Judged on the basis of syntax, content, and historical knowledge, it seems much more logical that Marx is actually refering to Karl Blind here, rather than Schweitzer. The fact that Blind's article had just been published a few days prior meant that whatever "joke" Marx thinks he deserves would be "newsworthy" from the standpoint of the "various papers," since it still would have been fresh. At least it would have been much more fresh than a three-year-old sexual scandal that had already saturated the press by then.

Whatever else one thinks of Marx, Schweitzer, or the letter in question, it is self-evident that one cannot honestly draw the conclusion that homophobia has anything to do with Marx's quip. One can assume, imagine, or believe, that Marx is addressing Schweitzer's sexuality here, albeit empirically far-fetched. But one cannot present Marx's homophobia as fact here without being utterly disingenuous.
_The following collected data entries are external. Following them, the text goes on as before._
Si -1.837 4.844 11.759
Si 3.729 4.849 11.785
Ni 0.353 10.212 12.246
Ni 0.354 4.109 12.251
Ni -2.438 7.092 12.322
Ni 3.134 7.104 12.306
Si -4.624 6.367 12.771
Si 0.939 6.374 12.769
Si 1.854 2.696 13.184
Si 1.858 8.802 13.174
Ni -0.328 1.964 13.657
Ni -3.112 4.95 13.685
Ni 2.452 4.96 13.7
Ni -0.329 8.084 13.675
Si -0.919 4.227 14.148
Si -0.925 10.341 14.149
Si -1.839 6.654 14.597
Si 3.733 6.657 14.594
Ni -5.215 5.935 15.04
Ni 0.351 5.935 15.039
Ni -2.428 2.808 15.072
Ni -2.431 8.918 15.079
Si 0.938 2.053 15.605
Si 0.945 8.162 15.612
Si -3.673 4.533 15.961
Si 1.89 4.532 15.966
Ni -0.319 3.791 16.381
Ni -0.316 9.899 16.376
Ni -3.123 6.759 16.517
Ni 2.449 6.758 16.515
Si -0.888 6.077 16.999
Si 4.683 6.076 17.001
Si 1.898 3.034 21.468
Si 1.898 9.143 21.468
Ni -0.342 3.723 21.957
Ni -0.342 9.832 21.956
Ni -3.105 6.86 22.113
Ni 2.464 6.86 22.112
Si -0.892 1.494 22.507
Si -0.891 7.603 22.507
Si -1.838 5.129 22.864
Si 3.73 5.129 22.864
Ni -2.436 2.901 23.431
Ni -5.216 5.882 23.407
Ni 0.353 5.882 23.407
Ni -2.435 9.009 23.432
Si 0.954 3.627 23.865
Si 0.953 9.735 23.864
Si -3.718 7.314 24.341
Si 1.851 7.314 24.342
Ni -0.333 1.934 24.758
Ni -3.113 5.06 24.792
Ni 2.456 5.061 24.792
Ni -0.333 8.042 24.759
Si -0.926 5.797 25.324
Si 4.643 5.797 25.324
Si -1.86 3.338 25.686
Si -1.86 9.446 25.686
Ni 0.35 4.074 26.118
Ni 0.35 10.183 26.117
Ni -2.436 7.197 26.232
Ni 3.133 7.197 26.232
Si 0.909 1.815 26.722
Si 0.909 7.923 26.722
Si -3.726 5.485 27.082
Si 1.842 5.485 27.082
Ni 2.439 3.236 27.6
Ni -0.316 6.189 27.612
Ni 5.253 6.189 27.612
Ni 2.44 9.344 27.601
Si -0.971 3.973 27.995
Si -0.971 10.081 27.995
Si -1.796 7.625 28.521
Si 3.774 7.625 28.522
Ni 0.311 2.346 28.911
Ni -2.43 5.443 28.913
Ni 3.139 5.443 28.912
Ni 0.311 8.454 28.911
Si -4.502 6.293 29.513
Si 1.067 6.293 29.512
Si 1.75 3.902 29.876
Si 1.749 10.011 29.876
Ni -0.297 4.683 30.01
Ni -0.298 10.792 30.009
Ni -3.199 7.902 30.162
Ni 2.37 7.903 30.161
Si -1.513 3.045 30.625
Si -1.51 9.15 30.625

This kind of sleight-of-hand scholarship is akin to the work of Hubert Kennedy, author of an article titled, "The Queer Marx Loved to Hate." The "queer" is Schweitzer, and it is certainly a fact that he was gay. It is also a fact that Marx did come to hate him. However, it is false to insinuate -- as the title does -- that Marx hated Schweitzer because he was queer, rather than for reasons of political disagreement.

In conclusion, my intention is not to impart the idea that Marx and Engels were infallible or beyond reproach on all questions. They weren't.

But what I am opposed to is dishonesty and misinformation. I am adamantly opposed to people who have a prejudiced political view of Marx and Engels inventing various conspiracies and blemishes in an attempt to cast aspersion on the ideas of the latter two. I am against this then being passed off as scholarly work.

Let us disagree on ideological questions. Let us debate historical and theoretical concerns. But let us remain honest in our appraisal of the facts.